The duties are being imposed in response to China’s unfair trade practices related to forced transfer of American technology and intellectual property.

Effective Date

  • For the approximately $34 billion worth of imports from China, the additional duty of 25 percent will be collected by Customs and Border Protection (CBP) with respect to goods entered, or withdrawn from warehouse for consumption, on or after 12:01 AM Eastern Standard Time on July 6, 2018.
  • A second set of Chinese imports, valued at approximately $16 billion, were proposed by the interagency Section 301 Committee as benefiting from Chinese industrial policies, including “Made in China 2025.” This list of products will undergo further review in a public notice and comment process, including a public hearing to take place July 24, 2018. At the end of the process, USTR will issue a final determination on the products from this list that would be subject to the additional duties.
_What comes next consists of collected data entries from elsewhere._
{"compound": "stannite CZGS", "space_group": "No. 121", "system": "Bi substitutional on Zn (BiZn), site fraction 1/4", "method": "r²SCAN+SOC", "remark": "doubtful: it includes the strain energy of another functional's geometry", "substitution energy [eV]": 3.48}
{"compound": "Al3Fe3Mn2(010) surface", "space_group": "No. 71", "system": "slab thickness = 3.9 Å", "method": "PBEsol+DMFT", "largest persistent d-electron local moment in the paramagnet [Bohr magnetons]": 1.865, "instantaneous d-shell moment (maximum over sites) [Bohr magnetons]": 2.320}
{"compound": "Li2RbSbBr6(10-10) surface", "space_group": "No. 148", "system": "slab thickness = 7.9 Å", "method": "DFT-r2SCAN", "calculated minimum direct energy gap [eV]": 1.996}
{"compound": "Zr3Nb2Ge3", "space_group": "P63/mcm", "system": "Ga substituting for Ge, 1 in 12", "method": "DFT-PBEsol", "substitution energy [eV]": 0.48}
{"compound": "B1 cadmium(II) oxide", "system": "Ge substitutional on Cd (GeCd), site fraction 1/16", "method": "DFT-r2SCAN", "unit cell dimension a [Å]": 4.705, "⟨d⟩ from the doped site to its 6 NNs [Å]": 1.961, "ΔV_atom/V_atom [%]": -0.046}
{"compound": "Al2Zn3Ag3(010) surface", "space_group": "No. 12", "system": "slab thickness = 11.4 Å", "method": "DFT-PBEsol", "work function [eV]": 4.52}
{"compound": "WIr", "system": "(110) film, about 8 Å thick ({100} on the underlying cubic axes), with Co for the outermost Ir", "method": "HSE12", "density of states N(E) averaged over approximately E_F ± 0.2 eV [states/eV per atom]": 0.386, "degree of spin polarisation around E_F [%]": -13.68, "maximum atom-resolved spin moment [Bohr magnetons]": 1.919}
{"compound": "Mo2Ta2S5Se3", "space_group": "No. 156", "system": "Sb substitutional on Ta (SbTa) (next to 3 S and 3 Se), site fraction 1/6", "method": "DFT (LDA)", "density of states N(E) averaged over approximately E_F ± 0.4 eV [states/eV per atom]": 0.334}
{"compound": "Fe8Ir", "space_group": "I4/mmm", "method": "DFT-PBEsol", "net magnetization [Bohr magnetons per atom]": 2.13}
{"compound": "Pt2Ti3Si3", "space_group": "No. 63", "system": "Nb substitutional on Ti (NbTi) (15-fold site), site fraction 1/18", "method": "MACE-MPA-0 (machine-learned potential)", "substitution energy [eV]": 0.49}
{"compound": "Hf3Zr2CN4", "space_group": "I4/mmm", "system": "(110) surface, 6.8 Å film", "method": "DFT-HSE06", "calculated band gap [eV]": 0.00}
{"compound": "AlIn4GaP4As2", "space_group": "Cm", "method": "DFT-HSE06", "average volume per atom [Å3/atom]": 24.7}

Ba2LaGaSe5 in P-1 by r2SCAN and r2SCAN+rVV10 -> high-frequency relative permittivity 5.64, ionic permittivity 6.86, index of refraction (n) 2.37, birefringence Δn 0.075, electronic zero-frequency reflectivity R(0) 0.166, α_e 39.7 Å³ per formula unit
orthorhombic antiperovskite Ca3PN by HSE06 -> high-frequency relative permittivity 6.39, index of refraction (n) 2.53, birefringence Δn 0.029, electronic zero-frequency reflectivity R(0) 0.187, α_e 16.0 Å³ per formula unit
Mg2CaP2 in P-3m1 by r²SCAN -> high-frequency relative permittivity 7.00, ionic permittivity 6.42, index of refraction (n) 2.65, birefringence Δn 0.054, electronic zero-frequency reflectivity R(0) 0.204, α_e 17.1 Å³ per formula unit
thallium(I) perchlorate in Pnma by r²SCAN -> high-frequency relative permittivity 2.75, ionic permittivity 7.76, index of refraction (n) 1.66, birefringence Δn 0.008, electronic zero-frequency reflectivity R(0) 0.061, α_e 8.81 Å³ per formula unit; vs experiment: refractive index = 1.6427 (at 589 nm, least principal value)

Simulation summary

P6_3mc ZnO (11-20)/I-42d CuGaS2 (101) heterointerface by r2SCAN+rVV10 with HSE06 band edges -> valence band discontinuity ΔEv (positive if higher in ZnO) -1.60 eV, conduction band discontinuity ΔEc (positive if higher in ZnO) -1.27 eV
Pm-3m SrTiO3 (110)/Pnnm RuSb2 (110) heterointerface by r2SCAN+rVV10 with HSE06 band edges -> valence band discontinuity ΔEv (positive if higher in SrTiO3) -2.62 eV, conduction band discontinuity ΔEc (positive if higher in SrTiO3) 0.191 eV
P-3m1 MgBr2(0001) on P63/mmc MoS2(0001) by r2SCAN+rVV10 with HSE06 band edges -> valence band discontinuity ΔEv (positive if higher in MgBr2) -2.10 eV, conduction band discontinuity ΔEc (positive if higher in MgBr2) 1.91 eV
Pnma NaMgF3 (001)/F-43m SiGe (110) heterointerface by r2SCAN+rVV10 with HSE06 band edges -> valence band discontinuity ΔEv (positive if higher in NaMgF3) -7.20 eV, conduction band discontinuity ΔEc (positive if higher in NaMgF3) 1.40 eV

The effective date is yet to be determined for this second set.

Foreign Trade Zones (FTZ)

  • Listed products, except those products eligible for admissionunder “domestic status” as defined in 19 CFR 146.43, which is subject to the additional duty, and that is admitted into a U.S. foreign trade zone on or after 12:01 am eastern daylight time on July 6, 2018, only may be admitted as “privileged foreign status,” as defined in 19 CFR 146.41. That means the products will be assessed duty based upon the condition when the goods are brought into the FTZ. Such products will be subject upon entry for consumption to any ad valorem rates of duty or quantitative limitations related to the classification under the applicable HTSUS subheading.

Product Exclusion Process

  • Administered by the Office of the U.S. Trade Representative
  • Can provide exclusion from the 25 per cent ad valorem duty for a particular product within a tariff subheading but not the tariff subheading as a whole
  • The public will have 90 days to file a request for a product exclusion; the request period will end on October 9, 2018.
  • Following public posting of the filed request on Regulations.gov, the public will have 14 days to file responses to the request for product exclusion.  After the close of the 14-day response period, interested persons will have an additional 7 days to reply to any responses received in support of or opposition to the request.
  • Because exclusions will be made on a product basis, a particular exclusion will apply to all imports of the product, regardless of whether the importer filed a request. CBP will apply the tariff exclusions based on the product.
  • Exclusions will be effective for one year upon the publication of the exclusion determination in the Federal Register, and will apply retroactively to July 6, 2018.

How to file Request?

  • Via regulations.gov, enter document ID number USTR2018-0025-0001 on the home page and click “search.” The site will provide a search results page listing the Federal Register Notice associated with this docket. Find a reference to this notice and click on the link titled “comment now!”. Once posted on the electronic docket, the exclusion request will be viewable in the “Primary Documents” section.

Chinese Retaliation

  • China has retaliated to the U.S. tariffs by imposing tariffs for $50 billion of U.S. goods to be implemented in two phases. Effective July 6, 2018, China has imposed a 25 per cent ad valorem duty on $34 billion of U.S. products across 545 categories. Agricultural products (especially soybeans), sport utility vehicles and electric vehicles are among the products hit.